Xerox Subsidiary to Develop Augmented Reality Guidance System for DARPA

Artificial intelligence

Xerox Subsidiary to Develop Augmented Reality Guidance System for DARPA

PARC, a Xerox company, has been awarded a defense contract to help develop an artificial intelligence tool that can guide users through complex physical tasks.

Under the terms of the Defense Advanced Research Projects Agency’s $5.8 million contract, PARC will create a system capable of translating text and video manuals into a format that can be processed by a computer. The system will then use augmented reality technology to guide users through their tasks.

The contract will support a project known as Autonomous Multimodal Ingestion for Goal-Oriented Support under the Perceptually-enabled Task Guidance Program, Xerox said Thursday.

PARC will collaborate with the University of California at Santa Barbara, the University of Rostock and AR company Patched Rock.
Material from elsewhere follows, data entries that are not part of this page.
Computed values

MgYNi2P2 in P-3m1
functional: DFT (PBEsol)
ρ(300 K): 18.9 μΩ cm

WTi3N4 in Cmm2
functional: DFT (PBEsol)
ρ(300 K): 43.8 μΩ cm

hexagonal Mo4ZnC2P in No. 187, at the lattice parameters of Nb4ZnC2P
functional: r2SCAN meta-GGA
remark: doubtful
ρ(300 K): 103.1 μΩ cm

HfTiAu2 in P4mm
functional: DFT (PBEsol)
ρ(300 K): 16.8 μΩ cm

orthorhombic Zr2VN3 in No. 38, at the lattice parameters of Nb2VN3
functional: DFT (PBEsol)
ρ(300 K): 36.2 μΩ cm

Y2AsTe in R3m, on the lattice of Sc2AsTe
functional: r2SCAN meta-GGA
ρ(300 K): 29.7 μΩ cm

orthorhombic HfNb2AlC4 in No. 47
functional: r2SCAN meta-GGA
ρ(300 K): 30.8 μΩ cm

rhombohedral Ti2IrN in No. 166
functional: DFT (PBEsol)
ρ(300 K): 25.4 μΩ cm

trigonal Ta6CN2 in No. 162
functional: r2SCAN meta-GGA
ρ(300 K): 27.6 μΩ cm

Mg2AuSn in P4/mmm
functional: DFT (PBEsol)
ρ(300 K): 7.9 μΩ cm

monoclinic TaWAl2 in No. 6
functional: DFT (PBEsol)
ρ(300 K): 16.1 μΩ cm

TiAg in P-3m1, 2 + 2 superlattice
functional: r2SCAN meta-GGA
ρ(300 K): 113.5 μΩ cm

orthorhombic WRuAl2 in No. 40
functional: r2SCAN meta-GGA
ρ(300 K): 132.3 μΩ cm

tetragonal ZrAgCd2 in No. 123, at the lattice parameters of ZrAgIn2
functional: DFT (PBEsol)
ρ(300 K): 43.2 μΩ cm

hexagonal Nb4InC2Te in No. 187
functional: DFT (PBEsol)
ρ(300 K): 39.5 μΩ cm

tetragonal Ca2RhAgN in No. 123
functional: r2SCAN meta-GGA
ρ(300 K): 8.2 μΩ cm

MnP-type NiSi, +4.5% biaxial strain in (001), no Poisson relaxation
functional: DFT (PBEsol)
ρ(300 K): 11.2 μΩ cm
measured: unstrained NiSi (Pnma): resistivity = 10.5 μΩ cm (298 K)

cubic CaZnGe in No. 216, at the lattice parameters of CaZnSn
functional: DFT (PBEsol)
remark: doubtful
ρ(300 K): 89.9 μΩ cm

tetragonal HfAu5Al in No. 123
functional: DFT (PBEsol)
ρ(300 K): 26.0 μΩ cm

tetragonal MgAuZn2 in No. 139
functional: r2SCAN meta-GGA
ρ(300 K): 6.9 μΩ cm

TiV2Si6 in C222, on the lattice of TiNb2Si6
functional: r2SCAN meta-GGA
ρ(300 K): 27.4 μΩ cm

trigonal TaWMo4 in No. 164
functional: DFT (PBEsol)
ρ(300 K): 4.6 μΩ cm

tetragonal TiZn2Sn in No. 123
functional: DFT (PBEsol)
ρ(300 K): 9.4 μΩ cm

hexagonal Zr3MoC2N2 in No. 187
functional: r2SCAN meta-GGA
ρ(300 K): 49.6 μΩ cm

NbRu4Al3 in Pmmm
functional: DFT (PBEsol)
ρ(300 K): 13.0 μΩ cm

rhombohedral Zr2GaN in No. 160
functional: r2SCAN meta-GGA
ρ(300 K): 33.6 μΩ cm

cubic Ir2MgGa in No. 225
functional: DFT (PBEsol)
ρ(300 K): 2.9 μΩ cm

cubic Pt7Sn in No. 225
functional: DFT (PBEsol)
ρ(300 K): 23.1 μΩ cm

Zr3HfCN3 in I4mm
functional: r2SCAN meta-GGA
ρ(300 K): 15.0 μΩ cm

Pd2Au in C2/c
functional: DFT (PBEsol)
ρ(300 K): 16.7 μΩ cm

cubic ZrVW4 in No. 216
functional: DFT (PBEsol)
ρ(300 K): 21.9 μΩ cm

cubic WZn7 in No. 225
functional: DFT (PBEsol)
ρ(300 K): 13.5 μΩ cm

Computed values

With PBE+D3(BJ), we obtain for tetradymite-type Sb2SeTe2 (+2.25% biaxial strain in the (0001) plane) a lattice strain perpendicular to the (0001) planes of -2.475 %.
Calculations on NbWSSe3 (P3m1) (+1% biaxial strain in the (0001) plane) with r2SCAN+D3(BJ) yield a lattice strain perpendicular to the (0001) planes of -0.304 %.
Calculated properties

r2SCAN on HSE06 geometries run on 4H-SiC, complex of a C vacancy and an Al dopant on a Si site, 4H polytype, charge -2, spin 1/2, on the hexagonal site of Si and the quasi-cubic site of C, about Cs symmetry, nucleus: Si with 4 C at 1.87 to 1.90 Å, 3.13 Å from the atom with the most spin, mean of 2 alike (remark: rough, as it's sensitive to the k-mesh; the isotropic part lacks core polarization) finished: isotropic ²⁹Si hyperfine coupling a = -13.0 MHz, axial ²⁹Si hyperfine coupling b (A∥ = a + 2b) = -2.41 MHz
HSE06 hybrid DFT run on diamond cubic Si in Fd-3m, interstitial Re, charge 0, spin 1/2, about D2 symmetry, nucleus: Si with 4 Si at 2.36 Å, 6.08 Å from the atom with the most spin, mean of 8 alike (remark: sensitive to the k-mesh; the isotropic part lacks core polarization) finished: isotropic ²⁹Si hyperfine coupling a = -7.18 MHz, axial ²⁹Si hyperfine coupling b (A∥ = a + 2b) = -0.47 MHz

Computed values

At the DFT (LDA) level, tetragonal Mg2STe (I-42d) shows a theoretical energy gap of 2.31 eV.

According to r2SCAN-L, Li incorporated on the Cd sublattice in tetragonal Mg2CdZn2O5 (I-4m2) (1 out of 5) (remark: doubtful: it includes the strain energy of another functional's geometry) has a substitution energy E_sub of 0.15 eV.

At the DFT (PBEsol) level, a (010) slab of orthorhombic MnCr2WO8 (Cmmm) (9.6 Å thin film) (remark: not the ground state) shows a specific surface energy of 0.59 J/m2.

At the hybrid DFT (HSE06) level, a (100) slab of tetragonal ScZr2Ni2 (P4/mbm) (14.5 Å thin film) shows a theoretical energy gap of 0.00 eV.

According to hybrid DFT (HSE06), trigonal Gd2Pd6In (P-3m1) has an average DOS within approximately ±0.4 eV of the Fermi level of 0.276 states/eV per atom, a spin polarisation near the Fermi level of 4.47 % and a largest local magnetic moment (spin contribution) of 7.098 μ_B.

According to HISS, a (100) film of HfPtPd2 (thickness ≈ 10 Å, indexed as {110} in the underlying tetragonal cell, Cu substituted for the outermost Pd) has a theoretical energy gap of 0.00 eV.

According to DFT (r2SCAN), cubic PtCuAl (F-43m) has a heat of formation of -0.47 eV per atom.

According to HISS+SOC, a (001) slab of monoclinic CsAgTeS3 (P21/c) (8.2 Å thin film) has an E_vac − E_VBM of 5.94 eV.

At the DFT (PBEsol) level, the (010) surface of Ba2Ir2BGe2 (C2/m) (8.6 Å film) shows an average DOS within approximately ±0.2 eV of the Fermi level of 0.494 states/eV per atom.

According to rMS-RPBEl, a neutral Ta antisite on the Mo site (next to 1 Mo and 7 Ta) in rhombohedral Ta4Mo3 (R-3m) (28-atom host supercell) has an average DOS within approximately ±0.4 eV of the Fermi level of 0.822 states/eV per atom.

At the DFT (r2SCAN) level, a neutral Ga-on-P antisite in In2GaPSb2 (P3m1) (24-atom cell) (remark: doubtful: the moment doesn't fit the electron count, so bands are partly filled on this k-mesh) shows a net μ_spin per cell of 0.555 μ_B and a largest local magnetic moment (spin contribution) of 0.068 μ_B.

At the DD-RSH-CAM level, Fe incorporated on the Sn sublattice in orthorhombic strontium stannate (SrSnO3) (Imma) (1 out of 6) shows a net μ_spin per cell of 4 μ_B.

According to r2SCAN+SOC, the (100) surface of PdAu4Ag3 (I4/mmm) (8.1 Å film) has an average DOS within approximately ±0.2 eV of the Fermi level of 0.291 states/eV per atom.

At the DFT (PBEsol) level, orthorhombic Hg3SSe2 (Cmc21) shows a heat of formation of -0.19 eV per atom.

According to r2SCAN+rVV10, a sheet of monoclinic MnCo2Se6 (C2/m) (1L nanosheet) has an average DOS within approximately ±0.2 eV of the Fermi level of 0.381 states/eV per atom, a spin polarisation near the Fermi level of 11.84 % and a largest local magnetic moment (spin contribution) of 3.105 μ_B.

According to hybrid DFT (HSE06), Mo incorporated on the Si sublattice in monoclinic Cu2SiS3 (Cc) (1 out of 6) has a theoretical largest energy gap near the Fermi level of 1.525 eV, a theoretical energy gap between occupied and unoccupied states of 1.525 eV, a net μ_spin per cell of 2 μ_B and a largest local magnetic moment (spin contribution) of 1.283 μ_B. Measurements on undoped Cu2SiS3 (Cc) find a band gap of 2.56 eV (powder).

Charles Ortiz, PARC’s principal investigator for the AMIGOS project, said the company will deploy AR, computer vision, language processing and reasoning technologies in a coordinated fashion.

The goal of the effort is to leverage AI to provide real-time and on-demand AR guidance based on existing instructional materials, Ortiz added.

PARC will develop two major systems, the first of which will be an offline component that can read unlabeled content, such as text instructions from manuals, illustrations and instructional videos.

The second will be an online component that combines symbolic and neural AI elements to create guidance based on the information extracted by the offline component.

According to Xerox, the resulting AR guidance will be personalized based on its user’s level of expertise and emotional state while performing the complex task.